Failing to protect the data with which you are entrusted will not only ruin your company’s reputation but also potentially leave you open to legal action. Even if your location doesn’t have stringent laws at the moment, they could be enacted at any time, leaving you at risk (the FTC is a consistent threat regardless).
And it doesn’t matter how closely you guard passwords and how consistently you update whatever platform it is on which you run. It only takes one weak link to compromise a chain, and a security flaw in your hosting is a flaw in your website by proxy.
Poor Scaling Loses Sales
When you first set up and test a website, you may find that it runs very smoothly, but you’re not getting any idea of how it will perform under extreme load; you may not find that out until the point at which you’re attracting a great deal of traffic, by which stage a meltdown will threaten disastrous consequences.
And even if you test the site under load early on, you won’t be able to know if that’s a level of performance the host can reliably achieve.

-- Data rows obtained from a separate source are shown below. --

Crystal, Space group, System, Method, Remark, Result
BaLaNO, R3m, -, DFT-PBEsol, -, directionally averaged hole effective mass (harmonic mean) 1.065 mₑ
Pb2Cd6Se4Te3S, Fmm2, -, DFT-r2SCAN, -, directionally averaged hole effective mass (harmonic mean) 1.414 mₑ
O8Si3Ti, P3m1, -, BEEF-vdW, -, directionally averaged hole effective mass (harmonic mean) 1.545 mₑ
CaINSr, R-3m, -, DFT-r2SCAN, doubtful, directionally averaged hole effective mass (harmonic mean) 3.401 mₑ
CdGeS4Tl2, I-42m, -, DFT-r2SCAN, -, directionally averaged hole effective mass (harmonic mean) 0.786 mₑ
Be2CN4Si, I-4, -, DFT-r2SCAN, -, directionally averaged hole effective mass (harmonic mean) 0.652 mₑ; enthalpy of mixing ΔH_mix from the I-42d end members BeCN2 and BeSiN2 78.62 meV atom⁻¹
B2K4LiNaP4, Cm, -, AM05, -, directionally averaged hole effective mass (harmonic mean) 1.140 mₑ; enthalpy of mixing ΔH_mix from the C2/m end members K2NaBP2 and K2LiBP2 4.818 meV atom⁻¹
As2BeGe, I-42d, -, DFT-r2SCAN, -, directionally averaged hole effective mass (harmonic mean) 0.189 mₑ; G_VRH 58.07 GPa; Young's modulus (Voigt–Reuss–Hill average) 139.3 GPa; c11 134.4 GPa; c12 49.59 GPa; c13 47.67 GPa
GaLaSe2, Pmc21, -, DFT-PBEsol, -, directionally averaged hole effective mass (harmonic mean) 0.346 mₑ
BaBi4CaSr2Zn2, Cm, -, AK13, -, directionally averaged hole effective mass (harmonic mean) 0.252 mₑ
Cs5CuSb2, R-3m, -, DFT-r2SCAN, -, directionally averaged hole effective mass (harmonic mean) 0.936 mₑ
CdNa2S3SeSi, Cm, -, DFT-r2SCAN, -, directionally averaged hole effective mass (harmonic mean) 0.956 mₑ; enthalpy of mixing ΔH_mix from the I-42m end members Na2CdSiSe4 and Na2CdSiS4 1.775 meV atom⁻¹
AsBa2HgP, Cmc21, -, DFT-r2SCAN, -, directionally averaged hole effective mass (harmonic mean) 0.293 mₑ; enthalpy of mixing ΔH_mix from the Cmc21 end members Ba2HgAs2 and Ba2HgP2 -4.357 meV atom⁻¹
STeW, R3m, "2D sheet, 1-layer", PBEsol+D3(BJ)+SOC, -, directionally averaged hole effective mass (harmonic mean) 2.824 mₑ
Cl8F4KRb3, I4/mmm, -, DFT-r2SCAN, doubtful, directionally averaged hole effective mass (harmonic mean) 2.320 mₑ
ZnAl2SeTe3, P1, -, vdW-DF2, doubtful, directionally averaged hole effective mass (harmonic mean) 0.359 mₑ
HfS3SeSn, Imm2, -, DFT-r2SCAN, -, directionally averaged hole effective mass (harmonic mean) 0.337 mₑ
Ca3Ni2S12Sr5, R32, -, DFT-PBEsol, doubtful: the gap is so narrow that the bands may be inverted, directionally averaged hole effective mass (harmonic mean) 0.710 mₑ
AgAlMg2S4, I-42m, -, r2SCAN+rVV10, -, directionally averaged hole effective mass (harmonic mean) 1.726 mₑ
Ge2S3Te, C2, -, DFT-HSE06, doubtful, directionally averaged hole effective mass (harmonic mean) 1.521 mₑ
B2NP, Pmn21, -, DFT-PBEsol, doubtful: the gap is so narrow that the bands may be inverted, directionally averaged hole effective mass (harmonic mean) 0.370 mₑ
RbS4TlY2, P-6m2, -, DFT-r2SCAN, -, directionally averaged hole effective mass (harmonic mean) 1.020 mₑ
LaO12SbY6, R-3, -, LAK, -, directionally averaged hole effective mass (harmonic mean) 1.912 mₑ
MgO3Sn2, Pmmn, -, r2SCAN+D3(BJ), -, directionally averaged hole effective mass (harmonic mean) 0.634 mₑ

First-principles data

* monoclinic AlInPAs [Pm]: SCAN (remark: doubtful: it includes the strain energy of another functional's geometry) formation energy referenced to the Pmn21 phases of In2PAs and Al2PAs 12.37 meV/atom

Computed values

At the HSEsol level, NiRh4Sr2Sb3 (P-4m2) shows a density of electronic states g(E) within roughly 0.4 eV on either side of the Fermi level of 0.545 states/eV per atom, an electron spin polarization in an energy window around EF of -7.50 % and a largest atomic spin magnetic moment of 0.987 μB.
At the HSE06 hybrid DFT level, a neutral native sulfur interstitial in Cu3BaS3 (Pm-3n) (28-atom cell) shows a density of electronic states g(E) within roughly 0.4 eV on either side of the Fermi level of 0.243 states/eV per atom.
According to HSE06 hybrid DFT, CuCsAs (C2/m) has a density of electronic states g(E) within roughly 0.4 eV on either side of the Fermi level of 0.367 states/eV per atom.
At the BLYP level, IrV2WO8 (Imm2) shows a density of electronic states g(E) within roughly 0.4 eV on either side of the Fermi level of 0.338 states/eV per atom, an electron spin polarization in an energy window around EF of 70.96 % and a largest atomic spin magnetic moment of 1.513 μB.
According to rVV10, SnZn5Ca6 (Immm) has a density of electronic states g(E) within roughly 0.4 eV on either side of the Fermi level of 0.568 states/eV per atom.
At the r2SCAN meta-GGA level, arsenic-site silicon (next to 6 Hf) in ordered Hf0.5Ti0.5As0.5P0.5 (P-6m2) (12.5% Si) shows a density of electronic states g(E) within roughly 0.4 eV on either side of the Fermi level of 0.361 states/eV per atom.
At the AM05 level, Al4GaAu3La2 (C222) shows a density of electronic states g(E) within roughly 0.4 eV on either side of the Fermi level of 0.453 states/eV per atom.
According to r2SCAN+SOC, a neutral silver monovacancy in AgMgF4 (P2_1/c) (24-atom cell) (remark: doubtful: the average over energy may be far from the value at the Fermi level itself, and can even change the other way) has a density of electronic states g(E) within roughly 0.4 eV on either side of the Fermi level of 0.246 states/eV per atom.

After all, there are plenty of budget hosting providers that provide low levels of dedicated bandwidth because they are spreading their resources very thinly across numerous websites and hoping that they don’t all get active at the same time.
If you don’t thoroughly vet a host’s procedures and guarantees before making use of it, you might find your website turning into an unresponsive mess at the worst possible time, causing you a great deal of stress and losing you a lot of money.
Robust Support Is Invaluable
Even if your host offers top-of-the-line reliability, speed and data protection, your site will go down at some point. Outside of military networks, there’s likely no hosting setup on the planet that can guarantee 100% uptime, if only because earthquakes happen, power grids go down, and you can never account for all the variables.
For that reason, the support system your web host offers is critically important. You need to know a variety of things about it, including:
- How quickly your support tickets will be dealt with
- What they can do for you while your website is down
- Where their client priorities lie
- When they are (and are not) available
- What their legal obligations are
- In what circumstances, if any, you are eligible for compensation
Having a reliable support system is so important that it’s one of the biggest reasons why online retailers have so decisively moved away from self-hosted extensions of CMSs like Drupal and made Shopify—a full-service online store creator—the dominant ecommerce host. Businesses need to know that they can trust their hosts to back them up when things go wrong.
The web hosting you select for your business website will have a knock-on effect on its success for years to come. Thankfully, there are plenty of great hosting providers out there (regional, national, and international), so there’s no shortage of options.
Figure out what you need, allocate the largest budget you can, read plenty of reviews and comparisons, and make sure you make the best possible choice. You’ll be glad you did.